Canopy-scale δ13C of photosynthetic and respiratory CO2 fluxes:: observations in forest biomes across the United States

The delta C-13 values of atmospheric carbon dioxide (CO2) can be used to partition global patterns of CO2 source/sink relationships among terrestrial and oceanic ecosystems using the inversion technique. This approach is very sensitive to estimates of photosynthetic C-13 discrimination by terrestrial vegetation (Delta(A)), and depends on delta C-13 values of respired CO2 fluxes (delta C-13(R)). Here we show that by combining two independent data streams - the stable isotope ratios of atmospheric CO2 and eddy-covariance CO2 flux measurements - canopy scale estimates of Delta(A) can be successfully derived in terrestrial ecosystems. We also present the first weekly dataset of seasonal variations in delta C-13(R) from dominant forest ecosystems in the United States between 2001 and 2003. Our observations indicate considerable summer-time variation in the weekly value of delta C-13(R) within coniferous forests (4.0 parts per thousand and 5.4 parts per thousand at Wind River Canopy Crane Research Facility and Howland Forest, respectively, between May and September). The monthly mean values of delta C-13(R) showed a smaller range (2-3 parts per thousand), which appeared to significantly correlate with soil water availability. Values of delta C-13(R) were less variable during the growing season at the deciduous forest (Harvard Forest).
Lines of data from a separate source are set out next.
* ZnO(0001) with a TiNi₂Ga overlayer: ML-r2SCAN energy per unit interface area -1.3 J/m2
* Na3Be3Sn3P7 in P-3c1: ML-r2SCAN high-frequency dielectric constant 9
* tetragonal BiVO₄ in I4₁/a, no. 88, Pb replacing Bi, Δμ at the growth limit of lowest defect ΔH_f: ML-r2SCAN with HSE06 band edges (remark: further charges may be stable) formation energy ΔE_f with the Fermi level at the center of the bandgap 0.4 eV
* amorphous La₂O₃-doped Nb₂O₅ (14 mol% La₂O₃): ML-r2SCAN+rVV10 (remark: a learned potential made the glass) tensile modulus 68 GPa
* orthorhombic Pd₂₁Pt₄Se₆S₂₄ in Immm, no. 71: ML-r2SCAN+rVV10 estimated band gap E_g 0.0 eV
* a-ZnO-SnO₂-SiO₂-In₂O₃ (20.5 mol% SnO₂, 9.2 mol% SiO₂ and 2.6 mol% In₂O₃, balance ZnO): ML-r2SCAN (remark: a learned potential made the glass) dielectric constant κ (static) 13
* Fd-3m ZrMo2(100) on R-3m Ba3P2O8(0001): ML-r2SCAN+rVV10 with HSE06 band edges (remark: this method failed a lab check) Schottky barrier Φ_n 2.1 eV
* monoclinic Eu₂MgVO₆ in C2/m, no. 12: ML-r2SCAN (remark: without LO-TO splitting) highest-frequency Γ mode without LO–TO splitting 726 cm-1
* hexagonal Mn in P6₃/mmc, no. 194, dilute Pd impurity: ML-r2SCAN ΔH_sol (elemental solute reference) -0.7 eV
* orthorhombic Mg₂SnBi in Cmcm, no. 63: ML-r2SCAN+rVV10 bulk elastic modulus 43 GPa
* monoclinic Sc₂WC₂ in C2/c, no. 15: ML-r2SCAN electrical resistivity at 300 K 41 micro-ohm cm
* rhombohedral Cu₃BO₃ in R32, no. 155: ML-r2SCAN+rVV10 estimated band gap E_g 0.8 eV
* orthorhombic Mg₃Zr₁₃ in Amm2, no. 38: ML-r2SCAN shear modulus μ 38 GPa
* Cu6ZnSn in Pmm2, (010) surface: ML-r2SCAN vacuum work function 4.5 eV
* Zn0.4375Cd0.5625Se/InSb on InP(001): ML-HSE06 with spin–orbit coupling (remark: this method failed a lab check) band offset CBM(second layer) − CBM(first layer) 0.2 eV
* monoclinic K₄TaNb₂AsO₁₂ in C2/c, no. 15: ML-r2SCAN high-frequency dielectric constant 4.5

We suggest that the negative correlation between delta C-13(R) and soil moisture content observed in the two coniferous forests should represent a general ecosystem response to the changes in the distribution of water resources because of climate change. Shifts in delta C-13(R) and Delta(A) could be of sufficient magnitude globally to impact partitioning calculations of CO2 sinks between oceanic and terrestrial compartments.